Work item.
According to the film review, what was Victor's former occupation?

Extract to read.
== Segment start ==
Among a number of highlights at this year’s festival is the second feature for young French writer-director (and actor) Nicolas Bedos. What the film-marketing business might describe (correctly) as a crowd pleaser, it borrows its title from the period stretching between 1871 and 1914, between the end of the Franco-Prussian war and the beginning of World War 1, which retrospectively became known as “la belle époque”. For those looking back on it, the 43-year era constituted a golden age, a time of hope and prosperity, especially in contrast to what had preceded and followed it. But while it does give its name to a setting in the film, la belle époque’s only real relevance here is its function as a metaphor for the protagonist’s experiences.
The film’s plot is relatively simple. Victor (Daniel Auteuil) is a sexagenerian who’s withdrawn from the world, or is at least trying to: a former newspaper cartoonist, he has no interest in the digital age or in the company of family and friends. His psychoanalyst wife, Marianne (Fanny Ardant), is understandably fed up with him, one night throwing him out of their apartment. Her frustration with his cantankerousness has already led to her having an affair with his best friend and former employer, Francois (Dennis Podalydes), and his ongoing surliness has become more than she can tolerate.
Taking pity on his sad case of a father, Victor’s filmmaker son, Maxime (Michael Cohen), gives him a gift voucher to a company specialising in creating fantasy worlds for people who want to go back in time, or who just want to escape the realities of the time they’re in. Run by Maxime’s boyhood friend, Antoine (Guillaume Canet), Les Voyageurs du Temp constructs what are effectively film sets for clients eager to step into the past. Time travellers of a sort. Initially sceptical about what the experience might have to offer him, Victor nonetheless decides that he’d like to revisit the day when he first met Marianne, to be exact, May 16th, 1974.
The fantasy trip into the past requires him to play a younger version of himself, sideburns and a moustache replacing his grouchy-old-man beard. Alongside him, feisty Margot (Doris Tillier) persuasively plays Marianne in her early twenties. Their rendezvous takes place in the bustling Belle Époque bar in Paris, extras in ’70s gear standing around smoking and leaning (“Quick, everyone light up,” the AD commands as Victor is about to step through the door), the bartender asking him if he wants “the usual” as he sits at his customary table and waits for the action to start. Although he, and we, know that it already has.
== Segment end ==
Data shown.
== Segment start ==
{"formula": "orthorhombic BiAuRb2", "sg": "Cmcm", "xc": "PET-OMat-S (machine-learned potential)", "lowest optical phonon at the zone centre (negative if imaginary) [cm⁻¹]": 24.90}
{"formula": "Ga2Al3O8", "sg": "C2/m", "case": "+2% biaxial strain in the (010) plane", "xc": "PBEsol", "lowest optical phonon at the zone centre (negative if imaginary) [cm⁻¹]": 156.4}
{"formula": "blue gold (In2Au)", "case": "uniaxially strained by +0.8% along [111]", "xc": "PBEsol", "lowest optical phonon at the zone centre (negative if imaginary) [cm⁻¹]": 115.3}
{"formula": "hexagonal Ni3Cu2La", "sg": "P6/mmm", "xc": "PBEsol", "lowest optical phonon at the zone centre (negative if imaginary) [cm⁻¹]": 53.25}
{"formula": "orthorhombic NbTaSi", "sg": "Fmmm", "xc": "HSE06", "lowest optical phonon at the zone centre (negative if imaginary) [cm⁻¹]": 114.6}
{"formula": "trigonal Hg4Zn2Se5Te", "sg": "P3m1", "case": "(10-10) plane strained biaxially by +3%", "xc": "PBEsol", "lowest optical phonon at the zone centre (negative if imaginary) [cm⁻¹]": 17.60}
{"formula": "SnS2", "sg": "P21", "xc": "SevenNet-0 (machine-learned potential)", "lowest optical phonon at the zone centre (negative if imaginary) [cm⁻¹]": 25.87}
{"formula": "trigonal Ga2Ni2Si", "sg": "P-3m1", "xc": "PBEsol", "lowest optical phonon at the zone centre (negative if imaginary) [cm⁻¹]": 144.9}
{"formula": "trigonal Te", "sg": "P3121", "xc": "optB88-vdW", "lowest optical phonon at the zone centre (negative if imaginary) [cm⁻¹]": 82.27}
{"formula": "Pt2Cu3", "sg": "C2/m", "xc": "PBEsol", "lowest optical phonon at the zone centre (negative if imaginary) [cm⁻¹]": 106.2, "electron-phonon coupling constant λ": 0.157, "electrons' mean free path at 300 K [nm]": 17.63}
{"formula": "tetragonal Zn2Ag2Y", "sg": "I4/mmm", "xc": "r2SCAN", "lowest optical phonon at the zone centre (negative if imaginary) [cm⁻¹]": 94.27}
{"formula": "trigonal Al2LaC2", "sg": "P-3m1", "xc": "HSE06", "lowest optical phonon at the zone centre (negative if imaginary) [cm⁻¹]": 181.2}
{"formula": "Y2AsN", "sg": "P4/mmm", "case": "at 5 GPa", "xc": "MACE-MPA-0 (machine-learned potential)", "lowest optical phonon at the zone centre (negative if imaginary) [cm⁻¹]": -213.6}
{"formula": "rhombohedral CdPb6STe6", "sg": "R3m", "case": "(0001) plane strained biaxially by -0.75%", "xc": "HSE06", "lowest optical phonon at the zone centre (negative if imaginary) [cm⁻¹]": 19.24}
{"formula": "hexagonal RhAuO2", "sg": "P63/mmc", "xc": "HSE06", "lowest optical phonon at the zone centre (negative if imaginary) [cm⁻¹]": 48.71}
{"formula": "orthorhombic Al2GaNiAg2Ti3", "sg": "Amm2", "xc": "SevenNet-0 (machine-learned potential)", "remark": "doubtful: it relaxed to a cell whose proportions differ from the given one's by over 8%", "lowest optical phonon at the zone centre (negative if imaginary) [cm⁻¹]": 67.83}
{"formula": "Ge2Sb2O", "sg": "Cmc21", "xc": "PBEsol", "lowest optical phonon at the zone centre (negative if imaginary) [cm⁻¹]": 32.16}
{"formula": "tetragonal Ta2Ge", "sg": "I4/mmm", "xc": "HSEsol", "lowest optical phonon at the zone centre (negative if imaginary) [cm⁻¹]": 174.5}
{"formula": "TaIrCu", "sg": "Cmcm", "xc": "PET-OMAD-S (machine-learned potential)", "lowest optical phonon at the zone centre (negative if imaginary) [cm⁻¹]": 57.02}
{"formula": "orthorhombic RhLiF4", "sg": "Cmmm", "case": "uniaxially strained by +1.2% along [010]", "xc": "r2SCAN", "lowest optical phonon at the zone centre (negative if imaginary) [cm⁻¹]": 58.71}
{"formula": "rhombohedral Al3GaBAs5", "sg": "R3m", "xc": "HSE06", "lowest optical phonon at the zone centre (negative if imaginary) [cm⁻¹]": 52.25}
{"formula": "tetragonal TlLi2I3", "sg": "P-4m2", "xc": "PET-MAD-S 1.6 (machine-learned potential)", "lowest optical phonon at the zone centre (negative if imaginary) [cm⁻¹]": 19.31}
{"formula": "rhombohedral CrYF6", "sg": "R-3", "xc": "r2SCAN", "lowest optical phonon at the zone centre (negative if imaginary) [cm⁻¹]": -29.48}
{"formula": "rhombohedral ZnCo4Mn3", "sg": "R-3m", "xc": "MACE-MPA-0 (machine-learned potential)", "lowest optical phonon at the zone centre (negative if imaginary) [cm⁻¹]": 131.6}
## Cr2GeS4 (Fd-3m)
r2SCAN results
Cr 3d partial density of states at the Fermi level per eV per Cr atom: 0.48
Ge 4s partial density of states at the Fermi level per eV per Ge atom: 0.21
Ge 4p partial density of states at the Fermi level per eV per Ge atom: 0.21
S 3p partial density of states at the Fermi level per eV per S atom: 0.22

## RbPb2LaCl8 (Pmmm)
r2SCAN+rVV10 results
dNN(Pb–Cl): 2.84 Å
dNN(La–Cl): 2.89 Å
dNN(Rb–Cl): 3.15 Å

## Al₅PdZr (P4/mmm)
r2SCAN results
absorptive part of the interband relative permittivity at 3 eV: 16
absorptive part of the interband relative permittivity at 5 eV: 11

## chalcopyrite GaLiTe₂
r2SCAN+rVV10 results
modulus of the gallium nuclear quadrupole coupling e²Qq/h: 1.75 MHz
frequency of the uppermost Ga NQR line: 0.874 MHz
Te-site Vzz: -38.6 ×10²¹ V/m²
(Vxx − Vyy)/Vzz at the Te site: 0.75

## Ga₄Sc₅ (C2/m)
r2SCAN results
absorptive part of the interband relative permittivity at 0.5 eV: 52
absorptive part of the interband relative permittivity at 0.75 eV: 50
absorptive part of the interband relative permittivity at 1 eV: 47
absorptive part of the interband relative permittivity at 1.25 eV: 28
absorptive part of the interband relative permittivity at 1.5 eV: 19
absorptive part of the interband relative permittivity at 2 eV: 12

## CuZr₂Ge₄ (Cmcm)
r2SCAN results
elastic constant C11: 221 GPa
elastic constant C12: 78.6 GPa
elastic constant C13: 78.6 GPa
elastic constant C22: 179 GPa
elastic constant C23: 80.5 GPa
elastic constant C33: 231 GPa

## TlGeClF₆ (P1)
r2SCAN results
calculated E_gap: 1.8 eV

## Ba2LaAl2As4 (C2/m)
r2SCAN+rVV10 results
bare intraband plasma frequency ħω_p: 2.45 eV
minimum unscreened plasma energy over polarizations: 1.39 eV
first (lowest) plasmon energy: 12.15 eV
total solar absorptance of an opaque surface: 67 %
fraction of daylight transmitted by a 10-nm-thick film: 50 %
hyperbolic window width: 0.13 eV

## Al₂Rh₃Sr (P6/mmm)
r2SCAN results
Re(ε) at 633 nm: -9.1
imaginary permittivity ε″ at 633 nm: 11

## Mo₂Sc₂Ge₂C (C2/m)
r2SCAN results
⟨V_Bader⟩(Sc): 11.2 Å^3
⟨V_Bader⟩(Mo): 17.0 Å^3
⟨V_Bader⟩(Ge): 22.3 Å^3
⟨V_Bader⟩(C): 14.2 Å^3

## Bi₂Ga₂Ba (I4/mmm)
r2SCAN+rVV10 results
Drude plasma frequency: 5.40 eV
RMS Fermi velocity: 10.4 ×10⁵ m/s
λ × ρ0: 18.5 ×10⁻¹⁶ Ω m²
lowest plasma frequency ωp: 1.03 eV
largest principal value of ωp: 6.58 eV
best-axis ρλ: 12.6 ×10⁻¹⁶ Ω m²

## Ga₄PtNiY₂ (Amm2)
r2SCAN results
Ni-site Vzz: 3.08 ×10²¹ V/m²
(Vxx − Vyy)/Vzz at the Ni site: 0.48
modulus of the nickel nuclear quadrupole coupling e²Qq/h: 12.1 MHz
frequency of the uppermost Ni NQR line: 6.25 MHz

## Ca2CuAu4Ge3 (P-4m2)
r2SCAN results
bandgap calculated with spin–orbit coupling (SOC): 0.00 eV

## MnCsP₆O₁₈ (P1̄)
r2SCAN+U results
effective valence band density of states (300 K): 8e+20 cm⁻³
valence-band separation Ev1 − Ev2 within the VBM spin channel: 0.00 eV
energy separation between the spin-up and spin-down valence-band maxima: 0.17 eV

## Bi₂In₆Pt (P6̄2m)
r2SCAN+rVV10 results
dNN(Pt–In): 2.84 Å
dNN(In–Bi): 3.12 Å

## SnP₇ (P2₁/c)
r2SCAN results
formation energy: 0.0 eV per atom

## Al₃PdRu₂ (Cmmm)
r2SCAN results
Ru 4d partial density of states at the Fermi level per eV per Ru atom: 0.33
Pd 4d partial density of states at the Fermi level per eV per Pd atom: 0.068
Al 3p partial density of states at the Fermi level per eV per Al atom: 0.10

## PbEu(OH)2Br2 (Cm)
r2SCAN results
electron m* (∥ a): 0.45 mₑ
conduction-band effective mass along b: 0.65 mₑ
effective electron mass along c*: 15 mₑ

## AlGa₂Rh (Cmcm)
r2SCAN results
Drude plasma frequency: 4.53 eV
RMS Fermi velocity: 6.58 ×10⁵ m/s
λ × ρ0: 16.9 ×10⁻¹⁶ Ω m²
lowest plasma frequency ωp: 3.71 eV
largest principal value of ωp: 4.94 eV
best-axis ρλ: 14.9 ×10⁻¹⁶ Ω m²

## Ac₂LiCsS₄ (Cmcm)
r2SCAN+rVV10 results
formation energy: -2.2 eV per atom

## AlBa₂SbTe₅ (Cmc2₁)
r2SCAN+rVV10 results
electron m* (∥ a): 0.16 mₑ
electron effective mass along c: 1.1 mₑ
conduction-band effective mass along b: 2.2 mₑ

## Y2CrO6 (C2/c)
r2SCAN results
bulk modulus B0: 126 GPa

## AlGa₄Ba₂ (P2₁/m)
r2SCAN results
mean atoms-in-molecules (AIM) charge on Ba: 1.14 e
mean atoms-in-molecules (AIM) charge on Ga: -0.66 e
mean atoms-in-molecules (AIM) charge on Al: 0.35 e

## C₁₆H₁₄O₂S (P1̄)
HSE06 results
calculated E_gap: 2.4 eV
== Segment end ==
Solution for this exercise.
He was a newspaper cartoonist.